The task force determined that in the years following the memo, the admission of Jewish students from Fairfax and Beverly Hills high schools dropped significantly. The task force looked into enrollment data from those schools, broken up into three-year increments. The data showed that between 1949 and 1952, Beverly Hills high enrolled 67 students at Stanford and Fairfax enrolled 20. Those numbers then continued to drop throughout the ’50s, and between 1952 and 1956, Stanford only accepted two students from Fairfax. Beverly Hills High showed a similar decline.

Stanford found sharp drops in the number of accepted students from predominantly Jewish LA high schools in the 50s.

While the anti-Semitic practices of Ivy League colleges were well documented — sometimes even in formalized quota policies — Stanford University had no documentation of such practices or formal discriminatory admission policies until the 1953 memo was discovered.

 “This memo is the most explicit statement of the desire of anyone in the university to exclude Jewish applicants,” Kelman said.

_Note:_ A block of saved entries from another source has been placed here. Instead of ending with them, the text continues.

Simulation summary

VRuO₅ (space group Cmcm) by r²SCAN+U → formation energy -1.70 eV per atom
Ta₃U (space group Fm3̄m) by r²SCAN → formation energy 0.18 eV per atom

Computed values

formula; space group; case; functional; remark; result
reaction HF + Ge(OH)₂(SiH₃)₂ → GeF(OH)₂(SiH₃) + SiH₄ in aqueous solution; -; 1 M in pure H2O, no dissociation, no explicit solvent waters; DLPNO-CCSD(T)/CBS//B3LYP-D4 plus ωB97M-V/SMD solvation; "checked against only a few measurements; the continuum hydrates HF too weakly"; ΔrG(25 °C) -65.0 kJ mol⁻¹
Lu2Ni2In; Cmmm; r2SCAN structure, axes c < a < b; PBEsol + Boltzmann transport with a constant mean free path; not checked against measurements; "transverse ordinary magnetoresistance Δρ/ρ0 (three-axis mean, B × mean free path = 100 T·nm) 1.9 %; transverse ordinary magnetoresistance Δρ/ρ0 (three-axis mean, B × mean free path = 1000 T·nm) 48 %; orbital Δρ/ρ (B ∥ I, three-axis average, Bℓ = 100 T nm) 0.78 %; orbital Δρ/ρ (B ∥ I, three-axis average, Bℓ = 1000 T nm) 15 %"
gaseous HO2⁻; -; singlet, anion of: hydroperoxyl radical; ωB97X-D3(BJ); -; "harmonic vibrational frequency of mode 1 of 3 (ascending order) 864 cm-1; harmonic vibrational frequency of mode 2 of 3 (ascending order) 1183 cm-1; harmonic vibrational frequency of mode 3 of 3 (ascending order) 3822 cm-1"
a-In–Ga–Zn–O with cation ratio In:Ga:Zn = 2:1:2; -; Ga atom (bonded to 4 O at 1.82 to 1.87 Å), no defects, quench #1; r²SCAN with semicore states; "such values missed their lab check; a learned potential made the glass"; ⁷¹Ga quadrupole coupling constant (C_Q) 11.9 MHz
aniline adsorbed on bare TiN(111), ending in Ti; -; non-dissociative adsorption, θ = 1.08 nm⁻²; vdW-DF2; "the same calculation in r2SCAN+rVV10 missed its lab check; the program warned about an electronic state"; E_ads (negative for stable adsorption) -2.60 eV
the gas-phase dissociation MoO2Cl(NH2)⁺ → MoO2Cl⁺ + NH2; -; -; ωB97M-V//ωB97X-D3(BJ); not checked against measurements; dissociation energy D_0 2.93 eV
a-InGaZnO₄ cooled at a rate of 270 × 10¹² K/s; -; "O atom (bonded to 2 In and 1 Ga; 3.75 Å from the defect) at interstitial H (charge +1; as a hydroxyl; nearest metals Zn at 2.4 Å, Zn at 2.5 Å, Zn at 2.6 Å, Ga at 2.6 Å and In at 2.6 Å)"; LAK on r²SCAN geometries; "such values missed their lab check; a learned potential made the glass"; nuclear quadrupole coupling constant C_Q of ¹⁷O 2.94 MHz
monoclinic Sc₃RhC₄; C2/m, No. 12; r2SCAN cell and atomic positions, with b > a > c; LAK; -; vF (Fermi-surface average) 3.66 ×10⁵ m/s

| Formula | Symmetry | Case | Theory | Remark | Defect formation energy [eV] |
|---|---|---|---|---|---|
| Ga₃Al₅PAs₇ | Pm | neutral Ga self-interstitial, 32-atom cell, chemical potentials of the pure elements | GGA-PBEsol | - | 2.61 |
| Cd₄SSe₃ | Amm2 | neutral Cd vacancy defect (next to 4 Se), 32-atom cell, chemical potentials of the pure elements | r²SCAN | - | 3.82 |
| TaPtTe₅ | P2₁/m | neutral Te vacancy defect (2-fold site), 28-atom cell, chemical potentials of the pure elements | MACE-MPA-0 (machine-learned potential) | doubtful: it includes the strain energy of another functional's geometry | 1.05 |
| Sn6GeSi5 | Pm | neutral Si-on-Sn antisite (site 5 of 6), 24-atom cell, from the pure elements | r²SCAN | - | 0.04 |
| InGa₅N₅Sb | P3m1 | neutral F in an interstitial position, 36-atom cell, chemical potentials of the pure elements | GGA-PBEsol | - | -3.64 |
| Mg3La4Zn | P4/mmm | neutral La vacancy (14-fold site), 32-atom cell, from the pure elements | HSE | doubtful: it includes the strain energy of another functional's geometry | 1.92 |
| AlBAs₂ | P1 | neutral As vacancy defect (site 1 of 6), 24-atom cell, chemical potentials of the pure elements | r2SCAN+D4 | - | 3.04 |
| La₂Ru₅Si₄ | Fmmm | neutral Si self-interstitial, 33-atom cell, chemical potentials of the pure elements | PET-OMat-S (machine-learned potential) | - | 1.51 |
| Hf₂Sn₂S₃Se₅ | P3m1 | neutral Hf vacancy defect (next to 6 Se), 36-atom cell, chemical potentials of the pure elements | r2SCAN+D3(BJ) | - | 8.22 |
| VWIr2 | P4/mmm | neutral H interstitial, 32-atom cell, from the pure elements | r2SCAN+SOC | - | 0.18 |
| Cs2SrCdCl6 | Fm-3m | neutral Cl vacancy, 30-atom cell, from the pure elements | r2SCAN+D4 | - | 4.15 |
| Ga3AlSe2S2 | P3m1 | neutral Ga-on-Al antisite, 32-atom cell, from the pure elements | r2SCAN+D4 | doubtful: it includes the strain energy of another functional's geometry | 0.47 |
| Au14CuIn | Amm2 | neutral Au vacancy (site 1 of 7), 32-atom cell, from the pure elements | GGA-PBEsol | - | 0.58 |
| La5GeSe4 | I4/m | neutral La vacancy (next to 2 Ge and 4 Se), 30-atom cell, from the pure elements | PET-MAD-S 1.6 (machine-learned potential) | - | 3.02 |
| HC2N3 | Cmc21 | neutral Li interstitial, 72-atom cell, from the pure elements | GGA-PBEsol | - | 2.91 |
| La₂Rh₄Ga₃Al | P4̄m2 | neutral Rh vacancy defect (site 3 of 3), 30-atom cell, chemical potentials of the pure elements | AM05 | doubtful: it includes the strain energy of another functional's geometry | 1.82 |
| Pd₄GaAl₃ | R3 | neutral Ga-on-Pd antisite defect (13-fold site), 32-atom cell, chemical potentials of the pure elements | r2SCAN-L | doubtful: it includes the strain energy of another functional's geometry | 1.56 |
| Mo₂S₃Te | P2/m | neutral S vacancy defect (site 3 of 3), 24-atom cell, chemical potentials of the pure elements | r2SCAN+D3(BJ) | - | 3.34 |
| MgSc₃Pd₁₂ | P4/mmm | neutral Pd vacancy defect (site 2 of 5), 32-atom cell, chemical potentials of the pure elements | r²SCAN | - | 1.52 |
| Y3PtPd2Sn3 | P31m | neutral Pd-on-Y antisite, 27-atom cell, from the pure elements | r²SCAN | - | 2.84 |
| ZrTiTa₂Si₈ | Amm2 | neutral H in an interstitial position, 36-atom cell, chemical potentials of the pure elements | SevenNet-l3i5 (machine-learned potential) | - | 0.48 |
| SrCu₂SnSb₂ | P3̄m1 | neutral Sn-on-Sr antisite defect, 24-atom cell, chemical potentials of the pure elements | HSE | doubtful: it includes the strain energy of another functional's geometry | 2.90 |
| WPt | Amm2 | neutral W vacancy defect (next to 8 Pt and 4 W), 36-atom simulation cell, Pt-rich chemical potentials | BEEF-vdW | doubtful: it includes the strain energy of another functional's geometry | 2.31 |
| Sc6ZnGeN8 | P-42m | neutral Zn-on-Sc antisite (site 3 of 3), 32-atom cell, from the pure elements | SevenNet-0 (machine-learned potential) | - | 4.27 |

Computed values

LDA on r2SCAN+rVV10 geometries predicts that a T-phase (P42/nmc) ZrO2 (100) film with 8 layers of metal ions and vacuum on both sides (indexed on a 3.6 × 3.6 × 5.2 Å cell, 1×2 cell, bare) (remark: not checked against measurements) has an energy of the crystal that it was cut from relative to the bulk monoclinic (P21/c) phase of 54.7 meV per cation.
r2SCAN on r2SCAN+rVV10 geometries predicts that a substrate-free HfO2 film with a thickness of 6 cation layers, cut parallel to the (001) plane of the polar Pca21 crystal (polar axis c, with 2 × (O replaced by NH) on each face per 26 Å² cell, faces named by its polarization as cut) (remark: not checked against measurements) has an energy of the crystal that it was cut from relative to the bulk monoclinic (P21/c) phase of 61.7 meV per cation.
PBEsol on r2SCAN+rVV10 geometries gives a substrate-free Hf0.5Zr0.5O2 film with a thickness of 6 cation layers, cut parallel to the (111) plane of the polar Pca21 crystal (polar axis c, Hf and Zr in alternate planes, bare) (remark: not checked against measurements) an energy of the crystal that it was cut from relative to the bulk monoclinic (P21/c) phase of 55.2 meV per cation and a vacuum level at the polarization's positive face minus that at its negative face of -2.08 eV.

DFT results

| compound | symmetry | case | functional | theoretical max. energy gap near EF [eV] | theoretical HOMO-LUMO gap [eV] |
|---|---|---|---|---|---|
| Ga3Al4As2Sb5 | P1 | neutral Al vacancy (site 2 of 4), 28-atom cell | DFT-HSE06 | 0.712 | 0.000 |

DFT results

Crystal & Symmetry & Method & Remark & Heat of formation [eV atom⁻¹] & measured \\
\hline
MgZn2CdO4 (magnesium zinc cadmium oxide) & Pm, monoclinic & PBEsol & - & -1.63 & - \\
Au2In2SnSb (gold indium tin antimonide) & Amm2, orthorhombic & SCAN & doubtful: it includes the strain energy of another functional's geometry & -0.23 & - \\
Al3P2As & Cm, monoclinic & r2SCAN+D3(BJ) & doubtful: it includes the strain energy of another functional's geometry & -0.67 & - \\
Na8Se3S & Pm-3m, cubic & r2SCAN & doubtful: it includes the strain energy of another functional's geometry & -1.26 & - \\
Sn3Se2Te & Immm, orthorhombic & r2SCAN & - & -0.34 & - \\
L10 iron platinum & - & MACE-MPA-0 (machine-learned potential) & - & -0.23 & formation enthalpy = -45.9 kJ/mol (give or take 0.02) \\
PtLiAgH2 & C2/c & LDA & - & -0.31 & - \\
MgCdZn2Si2O8 & C2/m, monoclinic & PBE+D3 & - & -2.11 & - \\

Computed values

rev-vdW-DF2 predicts that CH2CHCH2 on the (111) surface of copper has a closest C(ads)–Cu(surf) contact of 2.10 Å, a max. C-H bond length (adsorbate) of 1.10 Å and a longest carbon-carbon bond length in the adsorbate of 1.42 Å.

formula & system & method & remark & number of conduction electrons per impurity atom \\
\hline
β-Ga2O3 (C2/m) with Br on 5.56% of the O sites (3.2×10²¹ cm⁻³) & periodic array of neutral dopants, site beside 3 Ga (1 of them tetrahedral), at the undoped r2SCAN lattice, no spin-orbit coupling & HSE06 on r2SCAN geometries & not checked against measurements; forms that distort the whole host were lower & 1 \\
bulk SiGe (F-43m) in which 3.7% of the silicon sites are occupied by phosphorus (impurity density 8.7×10²⁰ cm⁻³) & ordered alloy, periodic array of neutral dopants, at the undoped r2SCAN lattice, no spin-orbit coupling & DFT-r2SCAN & not checked against measurements & 1 \\
Si-substituted R3m InGaZnO4 (In-site fraction 4%, dopant density 4.9×10²⁰ cm⁻³) & crystal with Ga and Zn in separate layers, periodic array of neutral dopants, at the undoped r2SCAN lattice, no spin-orbit coupling & LAK on r2SCAN geometries & not checked against measurements & 1 \\
4H-SiC (P63mc) with a substitutional Bi concentration of 1.3×10²¹/cm³ (2.78% of C lattice sites) & periodic array of neutral dopants, site beside 4 Si (hexagonal), at the undoped r2SCAN lattice, site symmetry 3m, no spin-orbit coupling & TASK on r2SCAN geometries & not checked against measurements; another form is close in energy, and other methods may prefer it; one dopant per cell can't show mixed charge states & 1 \\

When As on Si's site next to a vacancy of O in alpha-quartz SiO2 (P3221) (net spin 0 μB at charge +1 and 1 μB at charge 0, in a metastable form at charge 0) is calculated with DFT-HSE06 (remark: one vibration describes it poorly; such values missed their lab check), the Huang-Rhys parameter for charge state +1, from the relaxed geometry of charge state 0 is 81, the effective vibrational quantum ħΩ at charge +1 along the generalized coordinate Q between charge states +1 and 0 is 33 meV, the effective vibrational quantum ħΩ at charge 0 along the generalized coordinate Q between charge states +1 and 0 is 18 meV and the emission bandwidth at 0 K for hole capture by a center of charge 0 is 0.54 eV.
When Cr on Hf's site in monoclinic HfO2 (P21/c) (net spin 3 μB at charge -1 and 4 μB at charge -2) is calculated with DFT-r2SCAN (remark: one vibration describes it poorly; such values missed their lab check), the Huang-Rhys parameter for charge state -1, from the relaxed geometry of charge state -2 is 57, the effective vibrational quantum ħΩ at charge -1 along the generalized coordinate Q between charge states -1 and -2 is 33 meV and the effective vibrational quantum ħΩ at charge -2 along the generalized coordinate Q between charge states -1 and -2 is 21 meV.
DFT (r2SCAN) gives the (110) surface of Pd8Zn2Sb (C2/m) (7.7 Å film) a work function φ of 4.47 eV. PBEsol+DMFT gives the (100) facet of Ga2MoNb2 (P4/mbm) (10.1 Å thick film) a maximum dynamically screened moment of a d shell in the paramagnetic state of 0.142 μB, a maximum instantaneous local moment of a d shell of 1.795 μB and a quasiparticle mass enhancement of 1.114.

{"formula": "SiTe2", "case": "Sn substituting for Si in a sheet, 1 in 8", "xc": "DFT-PBEsol", "electron affinity χ [eV]": 4.14}
{"formula": "orthorhombic MgCdS2", "sg": "Pna2_1, no. 33", "case": "(010) surface plane, film 8.1 angstroms in thickness", "xc": "hybrid DFT (HSE06)", "electron affinity χ [eV]": 3.39}
{"formula": "Zn4STe3", "sg": "I-42m", "case": "(100) surface, 8.8 Å film", "xc": "hybrid DFT (HSE06)", "electron affinity χ [eV]": 3.51}
{"formula": "MgCdTe2", "sg": "Cm", "case": "(010) surface, 11.4 Å film", "xc": "DFT (r2SCAN)", "electron affinity χ [eV]": 3.44}
{"formula": "monoclinic SrGeV2O8", "sg": "C2/m, no. 12", "case": "(110) surface plane, film 9.2 angstroms in thickness", "xc": "DFT (r2SCAN)", "electron affinity χ [eV]": 5.71}
{"formula": "SbBO3", "case": "Ti substitutional on Sb (Ti_Sb) in a sheet, sublattice concentration 1/6", "xc": "HISS", "remark": "doubtful", "electron affinity χ [eV]": 1.58}
{"formula": "triclinic AuCoF6", "sg": "P-1, no. 2", "case": "2D sheet, 1 monolayer", "xc": "rMS-RPBEl", "electron affinity χ [eV]": 7.01}
{"formula": "trigonal PbAl2ZrO6", "sg": "P-3m1, no. 164", "case": "(11-20) surface plane, film 3.4 angstroms in thickness", "xc": "WC", "electron affinity χ [eV]": 2.78}
{"formula": "tetragonal AgCuIn2S4", "sg": "I-42m, no. 121", "case": "(100) surface plane, film 5.6 angstroms in thickness", "xc": "DFT-PBEsol", "electron affinity χ [eV]": 4.82}
{"formula": "monoclinic Zn3SSe2", "sg": "Cc, no. 9", "case": "(010) surface plane, film 11.8 angstroms in thickness", "xc": "hybrid DFT (HSE06)", "electron affinity χ [eV]": 3.49}
{"formula": "ZrPd2O6", "sg": "P-31m", "case": "(11-20) surface, 7.6 Å film", "xc": "DFT (r2SCAN)", "electron affinity χ [eV]": 6.49}
{"formula": "CdCo2F6", "sg": "P-31m", "case": "(10-10) surface, 13.4 Å film", "xc": "hybrid DFT (HSE06)", "electron affinity χ [eV]": 3.29}
{"formula": "trigonal CsKNa2Te2", "sg": "P-3m1, no. 164", "case": "(10-10) surface plane, film 13.9 angstroms in thickness", "xc": "DFT (r2SCAN)", "electron affinity χ [eV]": 2.46}
{"formula": "monoclinic SrAgCrTe3", "sg": "P2_1/m, no. 11", "case": "(010) surface plane, film 8.4 angstroms in thickness", "xc": "TASK", "electron affinity χ [eV]": 4.47}
{"formula": "SrCuBiS3", "sg": "P21/m", "case": "(010) surface, 3.9 Å film", "xc": "PBEsol+D3(BJ)", "electron affinity χ [eV]": 2.89}
{"formula": "orthorhombic Hg3Zn2Te5", "sg": "Imm2, no. 44", "case": "(010) surface plane, film 11.2 angstroms in thickness", "xc": "r2SCAN+D3(BJ)", "electron affinity χ [eV]": 3.97}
{"compound": "Ca2ZnGe3", "space_group": "Fddd", "system": "(133) surface", "method": "r²SCAN", "surface formation energy [J m⁻²]": 0.70}
{"compound": "Al4Ga2O9", "space_group": "P-3c1", "system": "(0001) facet", "method": "r²SCAN", "surface formation energy [J m⁻²]": 1.52}
{"compound": "BaCaTe4", "space_group": "P4/nbm", "system": "(112) facet", "method": "r²SCAN", "surface formation energy [J m⁻²]": 0.38}
{"compound": "Ti5CuSb3", "space_group": "P63/mcm", "system": "(0001) surface", "method": "r²SCAN", "surface formation energy [J m⁻²]": 1.43}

The memo had a checkbox for Stanford’s top administrators to designate if they had read it or not. Though several had signed off on it, President Sterling himself had not. Kelman said that means there is no proof that Sterling read it or agreed with it. Still, the fact that this memo was created in the first place and shared among administrators goes to show that “this is not an example of one bad actor acting independently,” Kelman said.

This hostile environment to Jewish applicants was no secret within the Jewish community, Kelman said, but when confronted by members of the public or the media about it, Snyder and other administrators denied it.

While historians say American antisemitism sharply declined following World War II, many American Jews still experienced discrimination. Jewish people secured middle-class jobs and began moving to suburban communities, but anti-Semitic rhetoric began becoming intertwined with anti-communist rhetoric, Princeton University historian Julian Zelizer said in a 2018 Atlantic article

Kelman said the university was able to hide the practices on a “technicality.” At the time, the Anti-Defamation League and others had launched campaigns to end the well-known quotas limiting Jewish students at Ivy League schools and other colleges. Stanford officials consistently said they didn’t have quotas for Jewish students — which they didn’t — but made no mention of the efforts by Snyder and others to reduce the number of Jewish students.

The report included interviews conducted for the Stanford Historical Society with former students and staff. They corroborated the “widespread impression” that Stanford limited the number of Jewish students. One alumnus, who graduated from Fairfax High School, explained that he was denied by the university despite his accomplishments in high school, and was only accepted after “the extraordinary efforts of his mother to lobby for a transfer admission.” Another said that she didn’t apply to Stanford because it was “common knowledge” among her Jewish friends in Los Angeles that Stanford didn’t accept many Jewish applicants.

“One of the real ways Snyder’s actions were able to be carried out was that he wasn’t just empowered to act within a system that gave him a great deal of latitude, but that it was covered up,” Kelman said. “It flourished in the silence and in the denial and inability or unwillingness of members of the administration to talk honestly about it.”

To rectify the wrongs of the past administration, the task force is calling on current leaders to conduct a comprehensive study of current Jewish life at Stanford, hold anti-bias trainings and programs at the university and formally recognize antisemitism on campus. It also wants the university to better accommodate students’ religious and cultural needs regarding housing and kosher food, and clarify the university’s relationship with Stanford Hillel — the largest independent organization serving Jewish students on campus. 

One of the most frequent complaints among Jewish students is that opening of fall semester classes often conflicts with Jewish High Holidays of Rosh Hashanah and Yom Kippur. Stanford officials now say they are working to change the academic calendars to avoid that in the future.